Try it
Inside the "shell" block of the forum thread on Hive access from Oozie, which values are enclosed by the job-tracker, name-node, exec and file tags? List all five in order.

Passage
━━━━━━━━━━━━━━━━

Support Questions

Find answers, ask questions, and share your expertise

Access to Hive from Oozie java action with Kerberos

avatar
Rising Star

Hi,

I am trying to execute Hive query from java action that is part of Oozie workflow. My preferred way is to use the Beeline or JBDC rather than old Hive CLI. However I am struggling with this a little bit, since the connection is failing due to authentication errors. When the java action code is executed on some data node in a cluster, Oozie does not do kinit for the user and thus the connection fails. Both Beeline and JDBC connection string seem to support delegation tokens, but those token can only be obtained when user is logged in by Kerberos (kinited).

We are currently using hive-0.14.0 and oozie-4.1.

I have found out that new hive2 action introduced in oozie-4.2 seems to first create jdbc connection under Oozie Kerberos login, obtain delegation token from this connection and finally pass this token to the Beeline. Maybe the same approach could be used here as well. It would require a new custom oozie action (e.g. java-jdbc). . Seems possible but it is quite complicated; is there some easier way?

Thanks for any comments,

Pavel

1 ACCEPTED SOLUTION

avatar
Master Guru

You could use a shell action, add the token to the oozie files ( file tag ) and do the kinit yourself before running the java command. Obviously not that elegant and you have a token somewhere in HDFS but it should work. I did something similar with a shell action running a scala program and running a kinit before. ( Not against hive but running kinit then connecting to HDFS ). Ceterum censeo I would always suggest using a hive server with LDAP/PAM authentication. beeline and hive2 action has a password file option now and it makes life so much easier. As a database guy kerberos for a jdbc connection just always makes problems.

Here is the oozie shell command by the way.

<shell xmlns="uri:oozie:shell-action:0.1">
   <job-tracker>${jobTracker}</job-tracker>
   <name-node>${nameNode}</name-node>
   <exec>runJavaCommand.sh</exec>
   <file>${nameNode}/scripts/runJavaCommand.sh#runJavaCommand.sh</file>
   <file>${nameNode}/securelocation/user.keytab#user.keytab</file>
</shell>

then just add a kinit into the script before running java
kinit -kt user.keytab user@EXAMPLE.COM
java org.apache.myprogram


View solution in original post

19 REPLIES 19

avatar
Rising Star

@Guillermo Ortiz I would say it is Oozie/Kerberos problem. If I would like to call HBase from Oozie (there is probably not a task for it), I would end up with the same problem.

avatar
Master Guru

@Pavel Benes

I know it has been forever. But its possible to provide a password file to beeline. So they might not have to log on. Similar to a keytab the file would be stored in their account.

━━━━━━━━━━━━━━━━

Supplied material

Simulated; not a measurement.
{"formula": "IrS2", "space_group": "Pnma", "property": "large polarons", "method": {"name": "r²SCAN, by Fröhlich's model and Feynman's solution of it, from the band masses, the Born charges and the vibrations at Γ", "program": "dft", "known_error": "In our tests on six simple semiconductors and halides, the electrons' coupling lay within 20% of the value that follows from measurements in five (listed by Devreese, arXiv:cond-mat/0004497) and was half of it in CuCl (whose measured phonon we took from memory), and holes, edges of d or f bands and compounds of Pb, Bi or Po weren't tested."}, "notes": ["Spin–orbit coupling is left out. Where an edge is made of the levels of Ir, other than s levels, it can change that carrier's mass severalfold, and the other values change with the mass.", "Masses are in electron masses, at the polar phonons' energy from each band edge, and α is the Fröhlich coupling. The model leaves out short-range forces, which can trap a carrier whatever its α.", "Here k is in the reciprocal vectors of the cell that is given."], "caution": "Some of these results are doubtful; see the notes after them.", "structure": {"cell": {"a": 19.949, "b": 3.58, "c": 5.655}, "sites": [["Ir", "4c", 0.0773, 0.25, 0.0733], ["Ir", "4c", 0.3038, 0.25, 0.0588], ["S", "4c", 0.1237, 0.25, 0.4531], ["S", "4c", 0.2633, 0.25, 0.6792], ["S", "4c", 0.3591, 0.25, 0.4366], ["S", "4c", 0.4914, 0.25, 0.723]], "relaxed_in": "r²SCAN", "starting_structure": "a measured one from the Crystallography Open Database"}, "values": {"electron_frohlich_coupling": 0.125, "electron_polaron_binding_meV": 4.6, "electron_polaron_mass_m_e": 1.2, "hole_frohlich_coupling": 0.125, "hole_polaron_binding_meV": 4.6, "hole_polaron_mass_m_e": 1.1, "mean_longitudinal_polar_phonon_meV": 37}, "ground_state": {"method": "r²SCAN", "program": "dft", "energy_above_hull_meV_per_atom": 0, "magnetic_order": "none"}, "notes_on_the_results": {"notes": ["ε∞ is 14.77 and ε₀ is 16.2, and 1/ε∞ − 1/ε₀, as a mean over directions, is 0.00599. The longitudinal polar modes that screen most lie between 30 and 45 meV.", "Electrons, at a point near k = (0, 0, 0.1): the conductivity mass is 1.1, and α uses ⟨√m⟩² = 1.2. Summed over the polar modes, α is 0.13, and with a mean phonon of 37 meV the length √(ħ/2mω) is 9.5 Å. The polaron is bound by 4.6 meV, and its mass is 1.2. Another valley at the zone-boundary point k = (0, 0.5, 0.5), 0.09 eV further from the gap, is left out.", "Holes, at a point near k = (0.08, 0.15, 0.19): the conductivity mass is 1.0, and α uses ⟨√m⟩² = 1.1. Summed over the polar modes, α is 0.12, and with a mean phonon of 37 meV the length √(ħ/2mω) is 9.7 Å. The polaron is bound by 4.6 meV, and its mass is 1.1.", "With so narrow a calculated gap, ε∞ and a light band's mass can be far off, and the polarons' values with them.", "The remaining notes are on the crystal's structure and ground state.", "Only estimates put some other structures of this formula higher, so one may still be lower. They rest partly on stored DFT results in the DFT code's r²SCAN, and partly on a structure that a learned potential relaxed, and DFT didn't.", "At its size, the gap in r²SCAN is typically 20 to 40% too narrow, by our tests, and can be under half the real one."]}, "run_times": {"this_property": ["r²SCAN DFPT Γ-point phonons, permittivity and Born charges with their ground state (24 atoms, 96 k-points, further k-points of its own for the field's response): 4.4 min on 16 vCPUs (AMD EPYC).", "r²SCAN single point with band energies, 5 runs (24 atoms, 56 k-points): from 8 s (bands at 14 k-points) to 37 s (bands at 393 k-points) on 16 vCPUs (AMD EPYC), summing to 85 s.", "r²SCAN single point with band energies, 2 runs (24 atoms, 56 k-points, bands at 1 k-point): 18 s each on 4 vCPUs (AMD EPYC).", "Together these used 95 vCPU-minutes."]}}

━━━━━━━━━━━━━━━━

Answer below
- ${jobTracker}
- ${nameNode}
- runJavaCommand.sh
- ${nameNode}/scripts/runJavaCommand.sh#runJavaCommand.sh
- ${nameNode}/securelocation/user.keytab#user.keytab